City Manager Rick Dudley and police Chief Mike Baray have submitted a recommendation to conclude the red-light camera program and end the city’s contract with American Traffic Solutions.
City Council will be asked to vote on the matter at a public meeting scheduled for 6 p.m. Tuesday.
The city’s five-year contract with Scottsdale, Ariz.-based American Traffic Solutions—previously Nestor Traffic Systems—dates back to 2005, when, at the prompting of the Murrieta Police Department and Public Safety Traffic Commission, cameras were installed at the first of three intersections.
But in 2011, a citizens’ movement began in an effort to ban the city from using automated traffic enforcement such as the cameras. They were successful in gaining enough signatures for the item to be placed on the November 2012 ballot, when 57 percent of Murrieta voters approved Measure N.
In the meantime, due to the pending ballot initiative and subsequent lawsuits, the city and ATS kept the cameras in place on a month-to-month basis, City of Murrieta Management Analyst Brian Ambrose wrote in a report prepared for City Council.
The cameras were shut off Dec. 14 following the November election; however City officials expressed disbelief when they learned that ATS kept its sensors on, enabling the company to continue collecting data on "citable red-light violations."

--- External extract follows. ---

First-principles data

formula, symmetry, theory, result, lab value
Li5Sc2Zr3S10, #156, r2SCAN meta-GGA, mass density 3.27 g/cc; decomposition energy ΔEd (compound minus competing phases) 80 meV atom⁻¹; atomization energy per atom 4.92 eV/atom; density of states at the Fermi level 0.28 per eV per atom, -
t-ZrO2, -, r2SCAN meta-GGA, mass density 6.04 g/cc; decomposition energy ΔEd (compound minus competing phases) 27 meV atom⁻¹; atomization energy per atom 7.51 eV/atom, "density = 6.1 g/cm³ (tetragonal, theoretical density); ZrO2 (phase not stated): cohesive energy = 7.573 eV per atom (heats of formation)"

{"compound": "low-density a-InGaZnO4 model with ρ = 5.24 g·cm⁻³", "system": "Zn atom (bonded to 4 O at 1.91 to 2.22 Å), defect-free, quenched sample 6", "method": "HSE06 on r²SCAN geometries", "remark": "such values missed their lab check; a learned potential made the glass", "⁶⁷Zn NMR quadrupolar coupling parameter C_Q [MHz]": 27.4}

In April, Riverside Superior Judge Daniel Ottolia overturned Measure N, ruling that traffic matters were regulated by the State of California; therefore the City of Murrieta was not legally bound to enforce it.
Following Ottolia’s decision, City Attorney Jeffery Morris told Patch it was the City Council’s decision whether it would adopt Measure N.
While the recommendation before City Council does not address Measure N, it calls for an end to the red-light cameras.
“...It is recommended that the City Council direct the City Manager to draft a letter to ATS requesting the removal of the red light cameras, equipment and all software associated with the Program,” Ambrose wrote in the resolution up for a City Council vote.
There were two goals when the program was first implemented, Ambrose wrote: reduce red-light violations and reduce dangerous broadside traffic collisions caused by red-light violations.
“During the years the program was operational, the Murrieta Police Department provided updates on the program’s effectiveness. On both stated goals, the program was successful according to quantitative data," Ambrose wrote. "However, issues were raised regarding the cost of red light tickets (set by the State) and other issues.”